Tom loves his scooter. He’s had a scooter for most of his school life, it’s his pride and joy. I discovered it was much easier to get him to school if he could scoot there and once he got a set of wheels, he never wanted to walk anywhere again. He scoots to school and back, he scoots to the shops, he scoots to his grandparents’ house, he scoots to the park, he scoots to the hairdresser’s and the dentist’s. If he can possibly get away with scooting there, he scoots. Walking is for peasants, wheels are the way forward!
He scoots around the playground at the end of school, waiting until the crowd of parents and children has ebbed away, competing in imaginary races with characters from certain favourite television programs and games that he enjoys. He always wins. I’m the announcer and the race starter, commentating on who he is competing against and the type of round he is competing in. We do a few normal rounds, then a slo-mo round, then a speed round and then a normal round again. Before heading home he has to scoot to the same starting spot every time and glides to the school gate. We cross the road and then I have to start him off again and he speeds off along the path, round the corner and into our street while I bring up the rear, laden with school bag and lunch box. A boy cannot be encumbered when he’s facing a deadly rival!
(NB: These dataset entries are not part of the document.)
Simulation summary

Q: What does HSE12s give for a (001) thin film of NbV₂Ga₂ (film thickness ca. 10 Å, Miller indices {110} in the underlying tetragonal lattice, W substitution at the outermost V positions) (remark: doubtful: the cells may be in different spin or electronic states, so their differences needn't come from the stated change)?
A: The average DOS within approximately ±0.2 eV of the Fermi level is 0.725 states/eV per atom.

Task: estimate the HSE06 result for the (001) face of BaMg₂Au [#63] (slab thickness = 8.4 Å).
Answer: average DOS within approximately ±0.2 eV of the Fermi level 0.483 states/eV per atom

{"formula": "isolated slab with 4 metal-atom layers built from bulk ferroelectric Pca21 Hf₀.₅Zr₀.₅O₂ in the (101) orientation", "case": "P ∥ c, alternating Hf/Zr planes, 1 × (OH⁻ on the P+ face, H⁺ on the P− face) adsorbed per 37 Å²", "xc": "PBEsol on r²SCAN+rVV10 geometries", "remark": "not checked against measurements; sensitive to the arrangement of H", "vacuum level at the polarization's positive face minus that at its negative face [eV]": -0.24}
{"formula": "isolated slab with 8 metal-atom layers built from bulk ferroelectric Pca21 HfO₂ in the (101) orientation", "case": "c as polar axis, positive polar surface functionalized with NH₂⁻ and negative one with H⁺, areal density 1 per 36 Å² each", "xc": "PBEsol on r²SCAN+rVV10 geometries", "remark": "not checked against measurements; sensitive to the arrangement of H", "vacuum level at the polarization's positive face minus that at its negative face [eV]": 0.30}
{"formula": "isolated slab with 5 metal-atom layers built from bulk ferroelectric Pca21 ZrO₂ in the (111) orientation", "case": "polarization along c, per 46 Å² cell: 2 H₂O on each side, 1 H⁺ removed from the positive side and added to the negative side", "xc": "r²SCAN on r²SCAN+rVV10 geometries", "remark": "not checked against measurements; sensitive to the arrangement of H", "vacuum level at the polarization's positive face minus that at its negative face [eV]": -0.48}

We do the races every day, rain or shine. I’ve sat on the bench in the playground watching him do his five laps, huddled in winter coat, hat and scarf, my body heat being sucked away by the bitter wind. I’ve sad on the bench in the playground in the pouring rain, umbrella and Wellington boots keeping me dry while the rain slants underneath my umbrella and mists up my glasses. I’ve sat on the bench in the playground in the scorching heat, sweating and feeling my makeup melt off my face. So many times, I’ve wished we could just go home like everybody else, but I know that the races are Tom’s release after a day cooped up in a noisy classroom. When he is on his scooter he is free, alone, only the wind in his ears and the sensation of the air moving across his body and his face as he glides. It is sensory heaven. It is his way of decompressing.
Next year, he probably won’t be scooting to school and back because I won’t be taking him to school. I will be encouraging him to walk to and from school on his own, and he will have to lock the scooter up. I’m not sure that I can trust him to be able to remember to lock up his scooter, or to remember the combination for the lock or not lose the key, and so I am going to suggest he leaves his scooter at home. I’m not sure how that will go down but I’m guessing not that great. However, that’s a bridge to cross another day.
In the meantime, I will cherish watching my boy’s joy as he glides effortlessly and elegantly across the playground for the last few days of his primary school career, sun shining down, scooter wheels whirring, the champion of each and every race. He even beats Lewis Hamilton!